NEW YORK CITY-A recent Lehman Brothers report on retail softlines noted that the holiday season didn’t get off to a stellar start, with several major chains dragging in terms of sales. But there were a few exceptions: “Sales in November for our softline universe were weaker-than-expected across the board, with the exception of Ross Stores and American Eagle Outfitters,” says the report, which was authored by analyst Jeff Black of the firm’s New York office.

California-based Ross Stores, in Black’s estimation, did well in its November comps by not doing as badly as expected, posting a 2% comparable store sales decrease versus the analyst’s projection for a decline of 3%. “We’re encouraged that things are this good when the environment is this bad,” the report says of Ross, which currently operates 588 stores, mostly in community and strip centers. “Importantly, the near term is improving in terms of product availability. Ross Stores may be able to take advantage of buying opportunities presented from the weakness in November sales.”

As for American Eagle, the report noted that, among other things, selling over Thanksgiving weekend was robust, with comps up in the high 20s over both Friday and Saturday, and that the retailer exhibited broad-based strength across most merchandise categories and all geographic regions. All together, the November comp numbers for the Pennsylvania clothier, which operates more than 1,000 stores in the United States and Canada, came in at 22.7% higher than the previous year, ahead of expectations.

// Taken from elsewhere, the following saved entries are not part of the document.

Crystal record: AgCuNiSnTe4 (I-4)

AgCuNiSnTe4 was built from AgCuZnSnTe4 (I-4) by replacing Zn by Ni.

Method
r2SCAN: meta-GGA DFT (our DFT code), gave the structure
PBEsol: plane-wave DFT (our DFT code), relaxed for itself
MACE-MPA-0: machine-learned potential, relaxed for itself

Computing times, on virtual CPUs of a shared AMD EPYC server
Method | k-points | One run
r2SCAN (our DFT code) | 8×8×8 | 4.3 min on 1 CPU
PBEsol (our DFT code) | 8×8×8 | 2.9 min on 1 CPU
r2SCAN (our DFT code, second run) | 8×8×8 | 2.7 min on 1 CPU
HSE06 (VASP) | 4×4×4 | not given
MACE-MPA-0 | n/a | under 1 s on 1 CPU
One run is the wall time to compute the 8-atom cell from scratch, at fixed geometry with those k-points, plus any analysis of its bands, orbitals and charges, which differs between methods.

The properties listed below are for a state with no moment on Ni. The density of states is a broadened average over interpolated bands, and can be 20% or more from the value at the Fermi level itself.

Structure
The crystal is tetragonal (I-4). Its primitive cell in fractional coordinates:
a, b, c = 7.485, 7.485, 7.485 Å; α, β, γ = 131.79°, 131.79°, 70.56°
Cu 0.5 0.5 0
Ni 0.25 0.75 0.5
Ag 0 0 0
Sn 0.75 0.25 0.5
Te 0.1669 0.6382 0.0532
Te 0.3618 0.415 0.5287
Te 0.585 0.1136 0.9468
Te 0.8864 0.8331 0.4713

Properties
Formation energy (eV/atom): r2SCAN gives −0.125, PBEsol gives −0.067, MACE-MPA-0 gives −0.143
Volume per atom (Å³): r2SCAN gives 28.55, PBEsol gives 27.74, MACE-MPA-0 gives 29.28
Bulk modulus (GPa): MACE-MPA-0 gives 46
Density of states at E_F (states/eV per atom): r2SCAN gives 0.68, PBEsol gives 0.63
Highest phonon at Γ (cm⁻¹): r2SCAN gives 215, PBEsol gives 231, MACE-MPA-0 gives 211

It has no band gap in r2SCAN, and the states at the Fermi level are mainly Te p and Ni d.

Stability
At 0 K, r2SCAN finds no imaginary vibration at the zone centre.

Computed properties of Rb2BaThS4 (P2/m)

This crystal was modelled from Rb2CaThSe4 (P2/m) by replacing Ca by Ba, then replacing Se by S.

The geometry is from r2SCAN (our DFT code, 500 eV cutoff) under symmetry constraints. Single-point runs followed with the hybrid HSE06 (VASP). Values from PBEsol (our DFT code) follow a separate relaxation.

Computing times, on virtual CPUs of a shared AMD EPYC server
Method | k-points | One run
r2SCAN (our DFT code) | 4×6×3 | 55 s on 1 CPU
PBEsol (our DFT code) | 4×6×3 | 25 s on 1 CPU
r2SCAN+D3(BJ)-ATM+SOC (our DFT code) | 4×6×3 | 1.7 min on 1 CPU
TASK (VASP) | 4×6×3 | not given
HSE06 (VASP) | 2×3×2 | not given
HISS (our DFT code) | 2×3×2 | 58 s on 1 CPU
One run is the wall time to compute the 8-atom cell from scratch, at fixed geometry with those k-points, plus any analysis of its bands, orbitals and charges, which differs between methods.

Spin-orbit coupling is left out of the properties listed below, though the crystal holds Th. The formation energy's elemental references include the S8 molecule.

data_Rb2BaThS4
_symmetry_space_group_name_H-M 'P2/m'
_symmetry_Int_Tables_number 10
_cell_length_a 7.747
_cell_length_b 4.367
_cell_length_c 8.056
_cell_angle_alpha 90
_cell_angle_beta 108.3
_cell_angle_gamma 90
loop_
_atom_site_label
_atom_site_fract_x
_atom_site_fract_y
_atom_site_fract_z
Ba1 0 0.5 0.5
S1 0.2712 0 0.7029
S2 0.2923 0.5 0.3018
Rb1 0 0 0
Rb2 0.5 0.5 0
Th1 0.5 0 0.5

Rb has 6 S at 3.31 to 3.65 Å; Ba has 6 S at 3.11 to 3.15 Å; Th has 6 S at 2.76 to 2.88 Å.

Property | r2SCAN | HSE06 | PBEsol
Band gap (eV) | 2.70 | 3.20 | 2.22
Formation energy (eV/atom) | −2.080 | n/a | −1.809
Volume per atom (Å³) | 32.35 | n/a | 31.14
Mean static permittivity | 11.8 | n/a | 12.4
Bulk modulus (GPa) | n/a | n/a | 36
Harmonic-mean electron mass (m_e) | 0.752 | n/a | 0.708

In r2SCAN the gap is nearly direct; the valence edge is mainly S p; the conduction edge is mainly Th d. TASK in the program VASP disagrees on the harmonic-mean electron mass, giving 1.188 m_e.

At 0 K, r2SCAN finds no imaginary vibration at the zone centre.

Computed properties of Si2CP4 (Aea2)

This crystal was derived from Si2CN4 (Aea2) by replacing N by P.

Method
HSE06: hybrid DFT (VASP), gave the structure
r2SCAN: meta-GGA DFT (VASP), relaxed for itself
PET-OMat-S: machine-learned potential, relaxed for itself

Computing times, on virtual CPUs of a shared Intel Xeon server
Method | k-points | One run
HSE06 (VASP) | 3×3×3 | 8.5 min on 16 CPUs
r2SCAN (VASP) | 5×6×6 | 3.2 min on 4 CPUs
rMS-RPBEl (VASP) | 5×6×6 | 5.5 min on 2 CPUs
HSEsol (VASP) | 3×3×3 | 4.8 min on 16 CPUs
PET-OMat-S | n/a | under 1 s on 1 CPU
One run is the wall time to compute the 14-atom cell from scratch, at fixed geometry with those k-points, plus any analysis of its bands, orbitals and charges, which differs between methods. Semilocal runs correct the energies, forces and stresses of HSE06 (VASP) for a coarse k-mesh, and a single run's time leaves them out.

An atom moved by 1.1 Å as the cell relaxed, so its bonds may not be those that it was built with. The formation energy's elemental references include diamond-cubic C and orthorhombic P. The HSE06 k-mesh is coarse, which can put its gap about 0.05 eV off.

Structure
The crystal is orthorhombic (Aea2). Its primitive cell in POSCAR format:
Si2CP4
1.0
6.2905 0 0
0 7.8773 2.9365
0 -7.8773 2.9365
C P Si
2 8 4
Direct
0 0.0985 0.0985
0.5 0.5985 0.5985
0.8879 0.2358 0.053
0.1121 0.053 0.2358
0.6121 0.7358 0.553
0.3879 0.553 0.7358
0.0792 0.76 0.3939
0.9208 0.3939 0.76
0.4208 0.26 0.8939
0.5792 0.8939 0.26
0.0794 0.1575 0.7672
0.9206 0.7672 0.1575
0.4206 0.6575 0.2672
0.5794 0.2672 0.6575

Properties
Band gap (eV): HSE06 gives 0.51, r2SCAN gives 0.22
Formation energy (eV/atom): HSE06 gives 0.335, r2SCAN gives 0.290, PET-OMat-S gives 0.295
Volume per atom (Å³): HSE06 gives 20.79, r2SCAN gives 21.03, PET-OMat-S gives 20.76
Bulk modulus (GPa): PET-OMat-S gives 26

Stability
At 0 K, PET-OMat-S finds no imaginary vibration in a supercell of 28 atoms. In HSE06 it is unstable against its elements.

Tetragonal SrTe3 from first principles

This crystal was built from SrS3 (P-421m) by replacing S by Te.

How was it computed?
HSE06: hybrid DFT (VASP), gave the structure
r2SCAN: meta-GGA DFT (VASP), relaxed for itself
MACE-MPA-0: machine-learned potential, relaxed for itself

Computing times, on virtual CPUs of a shared AMD EPYC server
Method | k-points | One run
HSE06 (VASP) | 2×2×4 | not given
r2SCAN (VASP) | 4×4×6 | not given
r2SCAN+D3(BJ) (GPAW) | 4×4×6 | 5.9 min on 2 CPUs
B1WC (VASP) | 2×2×4 | not given
MACE-MPA-0 | n/a | under 1 s on 1 CPU
One run is the wall time to compute the 8-atom cell from scratch, at fixed geometry with those k-points, plus any analysis of its bands, orbitals and charges, which differs between methods. Semilocal runs correct the energies, forces and stresses of HSE06 (VASP) and B1WC (VASP) for a coarse k-mesh, and a single run's time leaves them out.

Spin-orbit coupling is left out of the properties listed below, though the crystal holds Te. The HSE06 k-mesh is coarse, which can put its gap about 0.05 eV off. A review of the runs doubts the bulk modulus, band gap and harmonic-mean hole mass from AM05 (SIESTA), as this method may have relaxed the cell to another structure than the given one.

Where are the atoms?
The crystal is tetragonal (P-421m). Its primitive cell in fractional coordinates:
a, b, c = 7.874, 7.874, 4.278 Å; α, β, γ = 90°, 90°, 90°
Te 0.5 0 0.1344
Te 0 0.5 0.8656
Te 0.2949 0.2051 0.5066
Te 0.2051 0.7051 0.4934
Te 0.7051 0.7949 0.5066
Te 0.7949 0.2949 0.4934
Sr 0 0 0
Sr 0.5 0.5 0

What does the calculation predict?
Band gap (eV): HSE06 gives 1.26, r2SCAN gives 0.88
Formation energy (eV/atom): HSE06 gives −0.900, r2SCAN gives −0.931, MACE-MPA-0 gives −0.806
Volume per atom (Å³): HSE06 gives 33.16, r2SCAN gives 33.70, MACE-MPA-0 gives 34.58
Bulk modulus (GPa): HSE06 gives 30, r2SCAN gives 30, MACE-MPA-0 gives 30
Harmonic-mean electron mass (m_e): r2SCAN gives 0.376
Harmonic-mean hole mass (m_e): r2SCAN gives 0.87

In HSE06 the gap is indirect; the valence edge is mainly Te p. Local-orbital AM05 in the program SIESTA disagrees on the harmonic-mean hole mass, giving 0.21 m_e. PBEsol in the program VASP disagrees on the harmonic-mean electron mass, giving 0.173 m_e.

What is known of its stability?
At 0 K, PBEsol in the program VASP finds no imaginary vibration at the zone centre.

By contrast, November sales were soft for the balance of the stores in Lehman’s softline “universe,” which also includes Abercrombie & Fitch, the Gap, Urban Outfitters, the Children’s Place, Burlington Coat Factory, and TJ Maxx. For example, Abercrombie & Fitch scored a 2% overall increase in comps compared with last November, lower than expectations, but still better than last year’s decrease of 13% in the same month. Black noted that the Ohio-based retailer was led by its Hollister stores, which saw an increase of 13% over last year.

The Gap’s results were also disappointing, with the company’s comp store sales for November decreasing 4%, compared with a 6% increase in November 2003, but the report was nevertheless somewhat optimistic. “The company reported that the adult and baby divisions were performing better than kids, and we think that the domestic chain is finally starting to show signs of stability,” it says.

Looking ahead, the report says that December sales ought to be stronger, but on the other hand, gross margins will weaken as the industry shifts into a more promotional stance. Certainly the Gap is eying accelerated promotions as the holiday season continues. “Although customer response to holiday merchandise in October was initially promising, demand slowed in November,” said Sabrina Simmons, SVP of the retailer. “As customers head into the peak holiday shopping period, we are closely managing our holiday promotions to offer compelling value.”